Show that group action is homomorphism to Symmetric group

Although your notation is correct, I really dislike it -- I think it obfuscates this very clear result. If we just denote the map $G \times X \to X$ by juxtaposition, the group action axioms become \begin{align*} 1 x &= x\\ g_1(g_2 x) &= (g_1 g_2) x \end{align*} for all $x \in X$ and $g_1, g_2 \in G$. For each $g \in G$, define \begin{align*} \sigma_g : X &\to X\\ x &\mapsto gx \end{align*} which is a bijection $X \to X$, i.e., an element of $\text{Sym(X)}$. Define the map \begin{align*} \varphi : G &\to \text{Sym}(X)\\ g &\mapsto \sigma_g \, . \end{align*} Given $x \in X$, the second group action axiom then gives \begin{align*} \varphi(g_1 g_2)(x) &= \sigma_{g_1 g_2}(x) = (g_1 g_2)x = g_1(g_2 x) = g_1(\sigma_{g_2} (x)) = \sigma_{g_1}(\sigma_{g_2}(x))\\ &= (\sigma_{g_1} \circ \sigma_{g_2})(x) = (\varphi(g_1) \circ \varphi(g_2))(x) \, . \end{align*} Thus $\varphi(g_1 g_2) = \varphi(g_1) \circ \varphi(g_2)$, so $\varphi$ is a homomorphism.

I'm denoting both the group action and the binary operation of the group by juxtaposition, so there is some chance of confusion. But I find it suggestive rather than confusing. The action has to be "compatible" with the group binary operation.

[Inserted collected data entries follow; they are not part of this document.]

Machine-learning estimates, not calculations

I4/mmm Y2BiO2(103) on Pnma Sn2S3(001) / estimated r²SCAN+rVV10 (remark: this method failed a lab check: work of separation) / W_sep: 0.9 J/m^2
InSe(0001) (P-6m2) covered by cubic RuAl(111) / estimated r²SCAN+rVV10 (remark: this method failed a lab check: work of separation) / W_sep: 1.94 J/m^2
face-centered cubic Ni(100) covered by CaCu5-type YCo5(10-10) / estimated r²SCAN+rVV10 / W_sep: 3.79 J/m^2
NaF(110) covered by Ir(001) / estimated r²SCAN+rVV10 (remark: this method failed a lab check: a work of adhesion's change between two substrates) / W_sep: 0.72 J/m^2
Fd-3m Pd13Te3(100) on Pm-3m ThRh3(100) / estimated r²SCAN+rVV10 / W_sep: 3.5 J/m^2
half-Heusler NbFeSb(100) covered by cubic RbH(100) / estimated r²SCAN+rVV10 / W_sep: 1.11 J/m^2
wurtz-stannite Cu2HgSiSe4(010) covered by orthorhombic IrSi(101) / estimated r²SCAN+rVV10 (remark: this method failed a lab check: work of separation) / W_sep: 1.16 J/m^2
CuPd(110) on MgF2(100) (rutile structure) / estimated r²SCAN+rVV10 (remark: this method failed a lab check: a work of adhesion's change between two substrates) / W_sep: 0.42 J/m^2
cubic Pd3Sn(100) covered by cubic TiN(100) / estimated r²SCAN+rVV10 / W_sep: 2.28 J/m^2
body-centered tetragonal In(001) covered by L21 Co2FeAl(111) / estimated r²SCAN+rVV10 / W_sep: 2.49 J/m^2
tetragonal TaAs(001) covered by orthorhombic BaAg2(011) / estimated r²SCAN+rVV10 / W_sep: 1.8 J/m^2
cubic FeSi(100) covered by cubic PbTe(110) / estimated r²SCAN+rVV10 / W_sep: 1.52 J/m^2
Fm-3m ThN(111) on I4/mmm Cs2HgO2(110) / estimated r²SCAN+rVV10 (remark: this method failed a lab check: work of separation) / W_sep: 3.18 J/m^2
tetragonal MgH2(110) covered by tetragonal CoPt(001) / estimated r²SCAN+rVV10 (remark: this method failed a lab check: work of separation) / W_sep: 2.79 J/m^2
orthorhombic Nb3B4(001) covered by tetragonal W5Si3(101) / estimated r²SCAN+rVV10 / W_sep: 4.49 J/m^2
I4/mcm W5Si3(100) on Pnma SrCaSn(100) / estimated r²SCAN+rVV10 (remark: this method failed a lab check: work of separation) / W_sep: 2.02 J/m^2
Pb-terminated PbTiO3(100) covered by Zn(0001) / estimated r²SCAN+rVV10 (remark: this method failed a lab check: a work of adhesion's change between two substrates) / W_sep: 0.5 J/m^2
pyrite-type PdAs2(110) covered by cubic LaS(100) / estimated r²SCAN+rVV10 / W_sep: 1.66 J/m^2
P-62m Pd2Ge(11-21) on P-421c Pd4S(110) / estimated r²SCAN+rVV10 / W_sep: 3.09 J/m^2
C2/m Ta2Te3(20-1) on P63/mmc NiAs(10-10) / estimated r²SCAN+rVV10 / W_sep: 0.46 J/m^2
LiTaO3(11−20) covered by Al(111) / estimated r²SCAN+rVV10 (remark: this method failed a lab check: a work of adhesion's change between two substrates) / W_sep: 1.39 J/m^2
tetragonal Ba2OTe(001) covered by rhombohedral Zr3O(10-11) / estimated r²SCAN+rVV10 (remark: this method failed a lab check: work of separation) / W_sep: 1 J/m^2
TiSi2(001) (Fddd) covered by hexagonal Hf(10-10) / estimated r²SCAN+rVV10 / W_sep: 3.8 J/m^2
R-3m Y2C(0001) on Pnma SrCaGe(001) / estimated r²SCAN+rVV10 (remark: this method failed a lab check: work of separation) / W_sep: 1.19 J/m^2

Approximate values: calculated results with some random noise added.

Density functional theory with approximate r2SCAN puts the interface segregation energy with respect to a bulk-like site in Si$_{0.5}$Ge$_{0.5}$ for tellurium occupying Ge or Si lattice sites at the interface of Si$_{0.5}$Ge$_{0.5}$ on (001)-oriented silicon (1.69×10¹⁴ per cm²) (remark: the alloy is an ordered stand-in) at about -0.07 eV.
Turning to interstitial sodium at the interface of germanium grown on (001)-oriented Si$_{0.25}$Ge$_{0.75}$ (1.59×10¹⁴ per cm²) (remark: the alloy is an ordered stand-in), the approximate r2SCAN interface segregation energy with respect to a bulk-like site in Si$_{0.25}$Ge$_{0.75}$ amounts to 0.0 eV.
Evaluating the interface segregation energy with respect to a bulk-like site in Si$_{0.75}$Ge$_{0.25}$ for bismuth occupying Ge or Si lattice sites at the interface of Si$_{0.75}$Ge$_{0.25}$ on (001)-oriented silicon (1.69×10¹⁴ per cm²) (remark: the alloy is an ordered stand-in) with approximate HSE06 gives about 0.0 eV.
The interface segregation energy with respect to a bulk-like site in In$_{0.25}$Ga$_{0.75}$N obtained with approximate r2SCAN for substitutional O on the N site at the In$_{0.25}$Ga$_{0.75}$N/GaN(0001) interface (2.85×10¹⁴ per cm²) is -0.02 eV.
If you need the interface segregation energy with respect to a bulk-like site in GaAs for Fe in place of Al or Ga at the interface of Al0.5Ga0.5As on GaAs(001) (1.56×10¹⁴ per cm²), approximate HSE06 gives about -0.1 eV.
For P in place of N at the interface of In0.25Ga0.75N on GaN(0001) (0.71×10¹⁴ per cm²), the interface segregation energy with respect to a bulk-like site in In$_{0.25}$Ga$_{0.75}$N expected from approximate r2SCAN is -0.06 eV.
Using approximate HSE06, we find that the interface segregation energy with respect to a bulk-like site in In$_{0.25}$Ga$_{0.75}$As for H_i at the In$_{0.25}$Ga$_{0.75}$As/GaAs(001) heterointerface (1.56×10¹⁴ per cm²) is about 0.09 eV.
The table lists the approximate r2SCAN impurity energy at the interface relative to the Si interior for Sb_Ge or Sb_Si at the Ge/Si(110) interface (0.8×10¹⁴ per cm²) as 0.08 eV.
For the interface segregation energy with respect to a bulk-like site in In$_{0.5}$Al$_{0.5}$As for the Zn-on-Al or Zn-on-In substitutional defect at the interface of In$_{0.5}$Al$_{0.5}$As on (001) InP (0.72×10¹⁴ per cm²), the approximate r2SCAN value is about 0.01 eV.
Machine-learning estimates, not calculations

Fm-3m Th(100) on C2/c LaNbO4(010)
functional: ML-estimated r2SCAN+rVV10
remark: this method failed a lab check: work of separation
work of separation W_sep: 1.28 J/m²

tetragonal CaCrO₄(101) on top of tetragonal LaOF(100)
functional: ML-estimated r2SCAN+rVV10
work of separation W_sep: 1.1 J/m²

Machine-learning estimates, not calculations

formula & system & functional & result \\
\hline
hexagonal GaN & vacancy-P pair (V_N–P_Ga) & ML-HSE & binding energy (energy cost of separating the pair) for P_Ga^{••} + V_N^{•} ⇌ (P_Ga-V_N)^{•••} -0.97 eV \\
α-quartz SiO2 & Si-Cu pair (Si_i–Cu_i) & ML-estimated HSE & binding energy (energy cost of separating the pair) for Cu_i^{•} + Si_i′ ⇌ (Cu_i-Si_i)^{×} 2.81 eV \\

Note that * is the group operation on $Sym(X)$. So * represents composition of functions. Replacing the notation for $A(g,.) $ by $A_g$, we see that $A_{g+f}(x)= A(g+f,x)= A(g,A(f,x))=A(g,A_f(x))=A_g*A_f(x)$ which is what we want. Note again that * represents composition of functions.